Odom remembers Marion’s offensive acumen and philosophy were impressive. By then, Marion had developed his Go-Go Offense, which utilizes an uptempo offense with multiple formations.
“I was even more impressed when I started trying to piece it (Go-Go Offense) together through a defensive lens on trying to fit it the run game and then some of the things on ability to stretch and put players in conflict,” Odom recalled.
The initial pick at offensive coordinator for UNLV was Bobby Petrino, who accepted the job but left after 21 days for Texas A&M.
Marion was always in the mix for the coordinator job, Odom said. But Petrino’s decision ultimately proved to be a critical win for UNLV as the Rebels pivoted to the Marion. The Rebels ranked No. 1 in the Mountain West Conference in scoring, third downs, touchdowns scored, rushing touchdowns and the red zone in 2023.
Can Rebels contend for College Football Playoff berth?
The Pac-12 Conference reemerged from realignment peril last week, swiping Boise State, Colorado State, Fresno State and San Diego State away from the Mountain West. UNLV has not scored an invitation yet, however, that could change as the Pac-12 needs to reach eight schools before July 2026 to meet the the NCAA’s minimum number of schools to qualify as an FBS conference.
What the status of the Mountain West is when those four schools do leave in the summer of 2026 is unknown. Does it pull schools from the FCS to the league? And does UNLV want to be part of that? With a football program on the rise based out of Las Vegas, the Rebels are appealing.

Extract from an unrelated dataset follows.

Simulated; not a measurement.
{"formula": "YGa2", "space_group": "Imma", "property": "electric field gradients and quadrupole couplings", "method": {"name": "r²SCAN", "program": "dft", "known_error": "In our tests on 74 crystals, 83 quadrupole couplings of various elements lay typically 10% from the measured ones, and within 25% four times in five, though small ones can be far off."}, "notes": ["The gradients are for atoms at rest. Vzz is the tensor's principal value of largest size. A coupling is the size of eQVzz/h, for the isotope's tabulated quadrupole moment Q (Stone, IAEA, INDC(NDS)-0833, 2021)."], "caution": "Some of these results are doubtful; see the notes after them.", "values": {"sites": {"Y": {"Vzz_1e21_V_per_m2": 0.49, "asymmetry": 0.91}, "Ga": {"Vzz_1e21_V_per_m2": 4.79, "asymmetry": 0.03, "Vzz_axis": "at 63° to its shortest bond (to Ga)", "isotope": "69Ga", "quadrupole_coupling_size_MHz": 19.8, "highest_NQR_line_MHz": 9.9}}}, "structure": {"cell": {"a": 4.211, "b": 6.999, "c": 8.185}, "sites": [["Y", "4e", 0, 0.25, 0.0606], ["Ga", "8h", 0, 0.0536, 0.6619]], "relaxed_in": "r²SCAN", "starting_structure": "a calculated one from the Alexandria database"}, "ground_state": {"method": "r²SCAN", "program": "dft", "energy_above_hull_meV_per_atom": 62, "magnetic_order": "none"}, "notes_on_the_results": {"notes": ["Among the atoms of Ga, Vzz lies along 2 different directions.", "By Löwdin's projections, Ga's p orbital along the axis of Vzz holds 0.70 electrons, and the two across it 0.79 each on average. These counts move charge from anions to cations, so they compare only between sites with like neighbours, and to about 0.03 electron. In our tests an imbalance of under 0.2 electron followed the gradient poorly.", "At Y, a coarser mesh of k-points may change the gradient by up to a quarter, or by 0.04 × 10²¹ V/m² where it is small.", "Where the asymmetry is near 1, Vzz's sign and axis say little.", "The remaining notes are on the crystal's structure and ground state.", "The crystal lies 62 meV per atom above another structure of this formula, a measured one (COD 1523117) in space group P6/mmm."]}, "run_times": {"this_property": ["r²SCAN single point with electric field gradients, 2 runs (6 atoms): 9 s (3,200 k-points) and 21 s (1,728 k-points) on 16 vCPUs.", "r²SCAN single point (6 atoms, 720 k-points): 27 s on 4 vCPUs (Intel Xeon).", "Together these used 9.8 vCPU-minutes."]}}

“Do they have a TV deal in place?” Odom said when asked about UNLV’s future. “What does that look like? I am a firm believer in let’s go put our action on the field, see how many we can win, see how good we can get, and everything else will take care of itself.”
When Cincinnati crashed the four-team College Football Playoff in 2021, it delivered hope to the Group of Five. Now with the 12-team playoff, being perfect is not a requirement. UNLV is 3-0 and if the Rebels beat Syracuse on Oct. 4 at Allegiant Stadium, they will have beat three Power 4 programs in nonconference play.
First is the conference opener against Fresno State on Sept. 28, though.
“If you look to the strength of schedule, your conference champion and you won your out-of-conference games which were against power five teams, you do that and you’re positioning yourself for the picture and the prizer to get much larger,” Odom said. “We talk about those things because I know that our players see it, they hear it. Let’s be open and honest about it. Let’s get into the month of November and be playing for something really, really big.”